Maybe He Spilled Iced Tea on the Keyboard
Friday, March 24, 2000
A few weeks ago it became known that thousands of e-mails created on, or sent to, the White House computer system were not produced in response to subpoenas from the independent counsel's office or the U.S. Congress.
Yesterday, the U.S. Justice Department - which has not exactly been a picture of zealotry in its efforts to get to the bottom of possible illegal activities by the Vice President of the United State Albert Gore - announced it had opened a criminal investigation into the matter.

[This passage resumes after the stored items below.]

Task: estimate the PBEsol result for the tetragonal CoNiSi4(101) surface [#123] (slab thickness = 6.2 Å).
Answer: average nearest-neighbor distance 2.275 angstrom, vertical distance between the film's topmost and bottommost nuclei 4.449 angstrom and minimum interatomic distance 2.254 angstrom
Calculations on Cu substituting for Ag in Zr2AgIn (space group P4/mmm) (1 in 8) with PBEsol yield a density of electronic states g(E) within roughly 0.4 eV on either side of the Fermi level of 0.786 states/eV per atom.

With r2SCAN+SOC, we obtain for Pd-site Au in Ga$_2$PdRhLa (space group #119) (1/5 substitution) a density of electronic states g(E) within roughly 0.4 eV on either side of the Fermi level of 0.605 states/eV per atom.

With r²SCAN, we obtain for a neutral Ga interstitial in Y3TiGa12 (space group P4/mmm) (32-atom cell) a density of electronic states g(E) within roughly 0.4 eV on either side of the Fermi level of 0.378 states/eV per atom.

Calculations on a neutral In-on-Au antisite defect (10-fold site) in In$_2$Au$_4$Sb (space group #11) (28-atom supercell) with HSE06 yield a density of electronic states g(E) within roughly 0.4 eV on either side of the Fermi level of 0.350 states/eV per atom.

With vdW-DF-C09, we obtain for Mn$_2$CrC (space group #63) a density of electronic states g(E) within roughly 0.4 eV on either side of the Fermi level of 0.981 states/eV per atom.

With r²SCAN, we obtain for a neutral Cu interstitial in Cu$_2$Sc$_5$ (space group #15) (28-atom supercell) a density of electronic states g(E) within roughly 0.4 eV on either side of the Fermi level of 0.891 states/eV per atom.

With r2SCAN+SOC, we obtain for Zr$_{15}$C$_{11}$NO$_3$ (space group #8) a density of electronic states g(E) within roughly 0.4 eV on either side of the Fermi level of 0.288 states/eV per atom.

Calculations on Hf-site Na (site 3 of 3) in TaHf$_5$C$_4$N$_2$ (space group #164) (1/15 substitution) with r2SCAN+D3(BJ)-ATM yield a density of electronic states g(E) within roughly 0.4 eV on either side of the Fermi level of 0.179 states/eV per atom.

To briefly review the bidding, e-mails are archived. Just because they are deleted from a computer screen, doesn't mean they aren't backed up somewhere. A few weeks ago a White House counsel said, in a letter, that a perfectly-understandable-human-coulda-happened-to-anyone-mistake had been made and as many as 100,000 e-mails had not been scanned to see if they fell under one or more subpoenas.

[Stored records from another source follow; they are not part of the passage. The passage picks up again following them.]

DFT results

TaVO5 (010) surface [P21/m, #11], film thickness 7.4 Å; HSE06; calculated direct band gap: 3.197 eV
Fe4Ni (100) surface [C2/m, #12], film thickness 5.7 Å; AM05; electronic DOS in a window of about ±0.2 eV centered on the Fermi energy: 1.093 states/eV per atom; spin polarization around the Fermi energy: -64.16 %; maximum site-projected spin moment: 2.953 Bohr magnetons
Bi4O4TeSe [Cmmm]; PBE (remark: doubtful: it includes the strain energy of another functional's geometry); ΔE_mix vs. I4/mmm Bi2O2Se and I4/mmm Bi2O2Te: 7.272 meV/atom
ordered Ge0.5Si0.5O2 (110) surface [C2221, #20], film thickness 10.0 Å; PBEsol; ionization potential: 8.08 eV
CoAl7 (010) surface [C2/m, #12], film thickness 7.1 Å; EAM (force field); surface energy per unit area: 1.39 J/m²
LiSiNO [Pca21], Ag substituting for Li, 1 in 8; PBE0@PBE; calculated largest eigenvalue gap in the neighborhood of the Fermi level: 6.025 eV; calculated HOMO-LUMO energy gap ΔEHL: 6.025 eV
Si2CGe [Pmm2, #25], B substituting for Si (next to 2 Ge and 2 Si), 1 out of 16; PBEsol; substitutional energy: -0.72 eV
Tl2CO [P3m1], N substituting for O, 1 in 9; PBEsol; electronic DOS in a window of about ±0.4 eV centered on the Fermi energy: 0.201 states/eV per atom
ordered Sn0.5Ge0.5Se2 [P2/m, #10], two-dimensional crystal, 1-layer; PBE+D3(BJ); mean nearest-neighbour distance: 2.611 Å; out-of-plane distance between the outermost atoms: 3.151 Å; lattice parameter a: 3.712 Å; lattice parameter b: 6.441 Å
ordered Ge0.25Si0.75O2 [P2/m, #10]; HSE06@PBE; calculated largest eigenvalue gap in the neighborhood of the Fermi level: 5.524 eV; calculated HOMO-LUMO energy gap ΔEHL: 5.524 eV
NbP [Fdd2], S substituting for P, under +0.75% of biaxial strain in the (110) plane, 25% S; r²SCAN; calculated HOMO-LUMO energy gap ΔEHL: 0.000 eV
chalcopyrite CuInSe2 [I-42d], (110) surface, 6.1 Å film; LDA (remark: doubtful: it includes the strain energy of another functional's geometry); surface energy per unit area: 0.50 J/m²
Ta2WS6, sheet; PBE+SOC; electronic DOS in a window of about ±0.4 eV centered on the Fermi energy: 0.486 states/eV per atom
TaNbO5 [Pm, #6]; r²SCAN; calculated largest eigenvalue gap in the neighborhood of the Fermi level: 2.261 eV; calculated HOMO-LUMO energy gap ΔEHL: 2.261 eV
Na4MnNiCl8 [P2/m, #10]; revPBE; maximum site-projected spin moment: 4.383 Bohr magnetons
ordered Ta0.5Nb0.5C (100) surface [C2/m, #12], film thickness 11.1 Å; r²SCAN; work function φ: 3.53 eV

Two employees of Northrup Grumman who worked in the White House and who discovered that the e-mails had been missed, said recently they were told by Administration employees that "there is a jail cell with your names on it" if they told anyone about it.
Now, the latest. Guess who's e-mails are missing. Hillary's? No. They are in the same secret place where the Rose Law Firm billing records were kept and a wave of a magic wand can make them appear like an owl delivering a letter at Hogwarts. Bill's? No. They are in that little alcove off the Oval Office where he often went to, um, multitask. The e-mails which are missing - nearly all of them - are from the office of Al "I-Invented-E-Mail-Exactly-One-Day-After-I-Invented-The-Internet" Gore.
Gore, remember, told us that at the meeting where the event at the Buddhist Temple was being discussed he had missed the part where someone said it was a fundraiser because he had been drinking a lot of iced tea, so had to - you know - leave the room a lot.
Don't be at all surprised, given the success of what was dubbed in Mullings last week as the "Iced Tea Defense" if we find out the Veep's iced tea jones often hit while he was tapping out e-mails and all too often when he had to - you know - leave the room, he hit the iced tea with his elbow knocking it onto the keyboard and rendering the e-mails unreadable and therefore not subject to subpoena.
Completely out of the control of any legal authority.
Here's my new rule of the internet: If you want to generate a lot, A LOT of e-mails, write a column about guns.
Remember how Al "I-Didn't-Invent-Soft-Money" Gore made a big deal about banning soft money from his campaign if George W. Bush would do the same? And Bush refused? Here was the lead paragraph of a New York Times article by Leslie Wayne yesterday: "Now that they have triumphed over the tobacco industry, trial lawyers have found a new target, Gov. George W. Bush, and they have been spending huge amounts of money from the tobacco settlement to keep him and other Republicans from being elected."
Hey, Al? How does this no-soft-money-on-either-side thing work again?
Here is an interesting lesson in political correctness. In a wire store headed: "Brains Differ in Navigation Skills" the lead was as follows: "Chalk one up for the Y chromosome: According to a new study, guys who get lost can often find their way out of unfamiliar places better than gals." If the study had shown the opposite results do you think the words men and women would have been used instead of guys and gals? Who wrote this, Nathan Detroit?